So here's the thing about wedding disc jockeys: They're usually right. Much as the more discriminating members of the wedding party may loathe hearing ABBA's "Dancing Queen" or an Elvis mega-mix, wedding disc jockeys play these songs because they get the biggest response. So don't hound these DJs to play R. Kelly's "Ignition (Remix)" or that old Junior Senior jam you and your friends remember from college. Despite what you think, those songs will clear the floor, so suck it up, recognize that the the guy getting paid knows what people want to hear better than you do, and live with the fact that more people will dance to "Cotton Eyed Joe" than whatever you request.

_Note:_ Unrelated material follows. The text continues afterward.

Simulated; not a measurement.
{"formula": "Ti8CrSb2", "space_group": "Immm", "property": "magnetic ground state among collinear orders", "method": {"name": "r²SCAN", "program": "dft", "known_error": "On metals of V to Ni other than oxides and halides in our tests, it told rightly whether a magnet has a net moment or is an antiferromagnet in 82 of 96, made strong magnets' net moments 14% too large on average, and gave moments to 13 of 22 that have no magnetic order. Its competing phases and elements may have used any of our builds. Put on one zero, their energies agreed within 0.13 meV per atom in nine of ten, but about one magnetic run in fifty ended in another state."}, "notes": ["The moments are spins alone, and a site's is that within a sphere whose radius is about 0.4 of its atom's shortest bond.", "A label such as Ti1 counts that element's sites, in the structure's order.", "The values with spin–orbit coupling rest on a further run, with no atom moved and the spins started along c. All the others leave it out.", "r²SCAN puts the magnetic metals Cr, Fe and Co too low in energy beside many of their compounds, so one that has been made can seem unstable, most of all where that element is among its competing phases.", "Plain r²SCAN's moments in the antiferromagnetic metals that we tested were about right where the measured ones are large, but 1 to 2 μB too high where those are about 2 μB or less. Plain r²SCAN also gives moments, small or large, to many metals that have no magnetic order."], "caution": "Some of these results are doubtful; see the notes after them.", "values": {"magnetic_order": "antiferromagnetic", "kind_of_order_is_decided_in_this_method": true, "net_moment_μB_per_formula_unit": 0.0, "site_moments_μB": {"Ti1": [0.17, -0.17], "Ti2": [0.83, -0.83], "Ti3": [0.17, -0.17], "Cr": [0.47, -0.47]}, "with_spin_orbit": {"sizes_of_spin_moments_μB": {"Ti": {"from": 0.18, "to": 0.84}, "Cr": 0.49}}, "without_it_on_the_same_k_points": {"sizes_of_spin_moments_μB": {"Ti": {"from": 0.18, "to": 0.84}, "Cr": 0.5}}, "list_of_orders": [{"order": "the ground state's order (spins opposed in all of the Cr–Ti3 pairs at 2.35 Å, none of the Ti1–Ti1 pairs at 3.05 Å, all of the Ti2–Ti2 pairs at 4.40 Å and none at 4.50 Å)", "energy_meV_per_magnetic_atom": -21}, {"order": "spins opposed in all of the Cr–Ti3 pairs at 2.35 Å, all of the Ti1–Ti1 pairs at 3.05 Å, half of the Ti2–Ti2 pairs at 4.40 Å and none at 4.50 Å (0.3 to 0.7 μB on only 3/4 of the Ti and 0.6 μB on Cr)", "energy_meV_per_magnetic_atom": -14.8}, {"order": "spins opposed in all of the Ti2–Ti2 pairs at 4.40 Å and all at 4.50 Å (0.8 μB on only 1/4 of the Ti and no moment on Cr)", "energy_meV_per_magnetic_atom": -13.7}, {"order": "parallel spins (0.6 μB on only 1/4 of the Ti and 0.1 μB on Cr)", "energy_meV_per_magnetic_atom": 0}]}, "structure": {"cell": {"a": 4.695, "b": 6.166, "c": 13.2}, "sites": [["Ti", "4g", 0, 0.2526, 0], ["Ti", "4i", 0, 0, 0.1701], ["Ti", "8l", 0, 0.239, 0.3712], ["Cr", "2b", 0, 0.5, 0.5], ["Sb", "4j", 0.5, 0, 0.3131]], "relaxed_in": "r²SCAN", "starting_structure": "a calculated one from the Alexandria database"}, "ground_state": {"method": "r²SCAN", "program": "dft", "energy_above_hull_meV_per_atom": 85}, "notes_on_the_results": {"notes": ["By their coarse meshes of k-points, the list's energies can be several meV off.", "Spins are opposed in all of the Cr–Ti2 pairs at 3.25 Å and in all of the Ti2–Ti2 pairs at 4.41 Å. The spins form alternating (100) layers, 2.3 Å apart.", "This is the lowest state found from 16 collinear starts. The list's distances and energies, per magnetic atom, are from rougher runs with fewer k-points, on the structure relaxed from parallel spins. With the two compared states relaxed and with the full k-points, this state lies 23 meV per magnetic atom below parallel spins. The list leaves out further states, from −7.6 up. The atoms that count as magnetic here are 1/4 of the Ti and all of the Cr."]}}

Here's where I'm going with all this: Summerfest is the wedding disc jockey of Milwaukee. There's nothing glamorous about what they do but that doesn't mean they don't know what they're doing. There's a reason why they book Foghat and Theory of a Deadman and not the indie-rock bands so many of us would prefer.
Last night's humbling Dead Confederate concert was proof of that. The concert was like having a wedding disc jockey finally honor your request, then watching in horror as the entire wedding party stops dancing and returns to their seats.
The Athens, Ga., band played an overlong and sometimes painful 90-minute set to a sparse crowd. That's not to say they didn't sound excellent—often they did, savoring beautiful build ups only to tear them down with nihilistic guitars. But with their languishing, misery-laden, Neil Young-by-way-of-Kurt-Cobain rock, Dead Confederate was an awful fit for Milwaukee's smiley summertime festival. And that they played during happy hour was something of a cruel joke.
Later last night I caught the tail end of a set from Chicago's Hey Champ, a standard-issue, bump-and-grind electro-pop band that nonetheless had an overflowing crowd at the Harley-Davidson Roadhouse eating out of their hands. Their bouyant singer, who spent much of his time on stage jumping up and down cheerfully, couldn't have been more different than Dead Confederate's stationary, introverted frontman Hardy Morris, who spent his set staring downward, his entire face hidden behind a curtain of hair. While the crowd went wild for Hey Champ, there was barely any crowd for Dead Confederate to go wild, even if they had been so inclined.
|
So why doesn't Summerfest book better bands? This is why.